Packet transactions are a block of imperative code (in a language called Domino) acting on packets one at a time serially, thus simplifying the development of data plane algorithms (do not have to worry about concurrency issues, can be developed agnostic to switch hardware), and an example transaction to implement a count function was presented. However, under the hood, the execution is pipelined (and thus packets can be acted upon concurrently). The authors define 'atom', a action unit which can read and modify the packet, and also maintains a local state. Thus a switch model is multiple pipeline of atoms. The atom constitutes the switch instruction set. An example atom can read the packet and store a packet field in memory. While stateless operations can be pipelined with ease, many stateful operations require atomic operations in hardware which needs to be performed in a clock cycle to provide line rates. 

The compilation of packet transaction with a atom given as input provides the pipeline of atoms in the switch which implements the transaction at line rate (or rejects the input if there is no solution which can run at line rate). Thus, switch designers can run multiple iterations of the compiler to find an atom expressive enough for the data plane algorithm (the authors provided a list of atoms in order of expressibility). The author then presented a demo for finding the atom structure for two algorithms: learning bloom filters and heavy hitters using different atoms. For evaluation, the authors present the expressiveness of packet transactions which have a comparable LOC count as software routers. They evaluate the number of atoms required to implement different data plane algorithms and find they can implement most of them with < 100 atoms which requires 1% additional area. Thus, in conclusion, the authors present different abstractions and a compiler to implement data plane algorithms in switches at line rates. 

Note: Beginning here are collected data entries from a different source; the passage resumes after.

DFT results

ordered Ge1.5Si1.5N4 (Imm2, #44); DFT-PBE; ΔHf: -0.4 eV per atom
WReS2Te2 (P3m1, #156); rVV10; ΔHf: -0.2 eV per atom
SnGe3Si2N8 (Pm, #6); SevenNet-0 (machine-learned potential); ΔHf: -0.4 eV per atom
GeSi7 (Cm), started as P1; DFT-PBEsol; ΔHf: 0.0 eV per atom
PtCuGe2 (Pnnm, #58); DFT-PBEsol; ΔHf: -0.3 eV per atom
GeSi2C2Sn (P3m1); PET-OMat-S (machine-learned potential) (remark: doubtful: it includes the strain energy of another functional's geometry); ΔHf: 0.1 eV per atom
ZrFeC4 (I4/mmm); DFT-PBE; ΔHf: 0.7 eV per atom
In2AlGaSe6 (Cm); DFT-PBE; ΔHf: -0.5 eV per atom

PET-OMat-S+D3(BJ) (machine-learned potential) gives Cd6SeS5 (space group P-62m, hexagonal) a Hill-averaged shear modulus GH of 15.62 GPa, a Hill Young's modulus EH of 43.76 GPa, a C11 of 100.4 GPa, a C12 of 60.65 GPa, a C13 of 51.95 GPa and a C33 of 131.2 GPa.

GGA-PBEsol gives BiTlAg2I4Br2 (space group P1, triclinic) a Hill-averaged shear modulus GH of 4.13 GPa, a Hill Young's modulus EH of 11.37 GPa, a Voigt-Reuss-Hill Poisson ratio ν_VRH of 0.375, an aggregate compressional wave velocity VP of 1.879 km/s and a transverse wave speed cT in a polycrystalline solid of 0.840 km/s.

rVV10 gives SrIn2Cl2Br2 (space group C2/m, monoclinic) a Hill-averaged shear modulus GH of 4.38 GPa, a Hill Young's modulus EH of 12.26 GPa, a Voigt-Reuss-Hill Poisson ratio ν_VRH of 0.400, an aggregate compressional wave velocity VP of 2.598 km/s and a transverse wave speed cT in a polycrystalline solid of 1.059 km/s.

r²SCAN predicts that Ni3Ag2CuO6 (space group C2/m, monoclinic) (remark: doubtful) has a Hill-averaged shear modulus GH of 29.77 GPa, a Hill Young's modulus EH of 84.50 GPa, a largest normal-mode wavenumber at the simulation cell's Brillouin-zone center of 571.1 cm-1, a Voigt-Reuss-Hill Poisson ratio ν_VRH of 0.419, an aggregate compressional wave velocity VP of 5.377 km/s and a transverse wave speed cT in a polycrystalline solid of 2.003 km/s.

PET-MAD-S 1.6 (machine-learned potential) predicts that GaFrTe2 (space group P6_3/mmc, hexagonal) has a Hill-averaged shear modulus GH of 8.96 GPa, a Hill Young's modulus EH of 24.56 GPa, a C11 of 38.61 GPa, a C12 of 32.37 GPa, a C13 of 17.94 GPa and a C33 of 72.78 GPa.

MACE-MPA-0 (machine-learned potential) gives LuBa2O3Cl (space group P4/nmm, tetragonal) a Hill-averaged shear modulus GH of 31.17 GPa, a Hill Young's modulus EH of 79.81 GPa, a C11 of 115.0 GPa, a C12 of 59.83 GPa, a C13 of 35.14 GPa and a C33 of 76.32 GPa.

SevenNet-0 (machine-learned potential) gives VW2TaP4 (space group C2, monoclinic) a Hill-averaged shear modulus GH of 67.39 GPa, a Hill Young's modulus EH of 181.4 GPa, a Voigt-Reuss-Hill Poisson ratio ν_VRH of 0.346, an aggregate compressional wave velocity VP of 5.275 km/s, a transverse wave speed cT in a polycrystalline solid of 2.560 km/s and a Debye temperature derived from elastic moduli of 350.4 K.

r²SCAN predicts that SnHfO4 (space group Cmmm, orthorhombic) has a Hill-averaged shear modulus GH of 105.2 GPa, a Hill Young's modulus EH of 272.3 GPa, a Voigt-Reuss-Hill Poisson ratio ν_VRH of 0.294, an aggregate compressional wave velocity VP of 6.662 km/s and a transverse wave speed cT in a polycrystalline solid of 3.598 km/s.

PET-OMat-S (machine-learned potential) gives Ag2V3 (space group I4/mmm, tetragonal) a Hill-averaged shear modulus GH of 34.96 GPa, a Hill Young's modulus EH of 95.70 GPa, a C11 of 199.8 GPa, a C12 of 80.69 GPa, a C13 of 108.5 GPa and a C33 of 123.3 GPa.

PET-OMat-S (machine-learned potential) predicts that Ru3Nb2Sc (space group P4/mmm, tetragonal) has a Hill-averaged shear modulus GH of 77.08 GPa, a Hill Young's modulus EH of 203.5 GPa, a C11 of 300.9 GPa, a C12 of 136.8 GPa, a C13 of 130.9 GPa and a C33 of 297.7 GPa.

GGA-PBEsol predicts that TaMg2N3 (space group Cmc2_1, orthorhombic) has a Hill-averaged shear modulus GH of 47.97 GPa, a Hill Young's modulus EH of 127.4 GPa, a Voigt-Reuss-Hill Poisson ratio ν_VRH of 0.328, an aggregate compressional wave velocity VP of 5.715 km/s and a transverse wave speed cT in a polycrystalline solid of 2.893 km/s.

GGA-PBEsol predicts that TaMoO4 (space group P-42_1m, tetragonal) has a Hill-averaged shear modulus GH of 114.9 GPa, a Hill Young's modulus EH of 302.2 GPa, a C11 of 381.6 GPa, a C12 of 284.4 GPa, a C13 of 189.8 GPa and a C33 of 379.3 GPa.

PET-OMAD-S (machine-learned potential) gives otavite (CdCO3) (space group R-3c, rhombohedral) (pressure: 4.5 GPa) a Hill-averaged shear modulus GH of 38.27 GPa, a Hill Young's modulus EH of 103.9 GPa, a C11 of 221.5 GPa, a C12 of 122.4 GPa, a C13 of 96.64 GPa and a C33 of 113.1 GPa.

rigid-ion Morse (force field) predicts that ZnSiO3 (space group R3c, rhombohedral) has a Hill-averaged shear modulus GH of 74.83 GPa, a Hill Young's modulus EH of 198.4 GPa, a C11 of 406.2 GPa, a C12 of 166.6 GPa, a C13 of 73.11 GPa and a C33 of 308.8 GPa.

PET-OMat-S (machine-learned potential) predicts that GaMo4GeC2 (space group P-6m2, hexagonal) has a Hill-averaged shear modulus GH of 79.11 GPa, a Hill Young's modulus EH of 208.9 GPa, a C11 of 271.1 GPa, a C12 of 125.9 GPa, a C13 of 170.3 GPa and a C33 of 276.7 GPa.

PET-OMat-S (machine-learned potential) predicts that Ag2Na2Br3I (space group C2, monoclinic) has a Hill-averaged shear modulus GH of 3.27 GPa, a Hill Young's modulus EH of 9.23 GPa, a largest normal-mode wavenumber at the simulation cell's Brillouin-zone center of 167.1 cm-1, a formation energy referenced to the I-42m phases of Ag4Br3I and Na4Br3I of -3.392 meV/atom, a Voigt-Reuss-Hill Poisson ratio ν_VRH of 0.413 and an aggregate compressional wave velocity VP of 2.441 km/s.

PET-MAD-S 1.6 (machine-learned potential) gives CuAuBa2 (space group Amm2, orthorhombic) a Hill-averaged shear modulus GH of 13.78 GPa, a Hill Young's modulus EH of 35.73 GPa, a Voigt-Reuss-Hill Poisson ratio ν_VRH of 0.297, an aggregate compressional wave velocity VP of 2.634 km/s, a transverse wave speed cT in a polycrystalline solid of 1.416 km/s and a Debye temperature derived from elastic moduli of 147.7 K.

Q: Are packet transactions a good abstraction as it requires strong serializability? 
A: Weaker concurrency models were considered, but it is easier to implement algorithms with transactions. However, a concrete analysis of different models is a future arena of work. 

Q: P4 is used to make OpenFlow more expressible? How does this system compare with P4?
A: A P4 program could be generated from packet transactions, which is an interesting proposition. 

Q: The Domino language does not support loops which may be required for some algorithms? 
A: Only loops with constant number of iterations which can be unrolled at compile-time can be implemented by the system for now (this can be provided as syntactic sugar). However, dynamic loop iterations cannot be performed.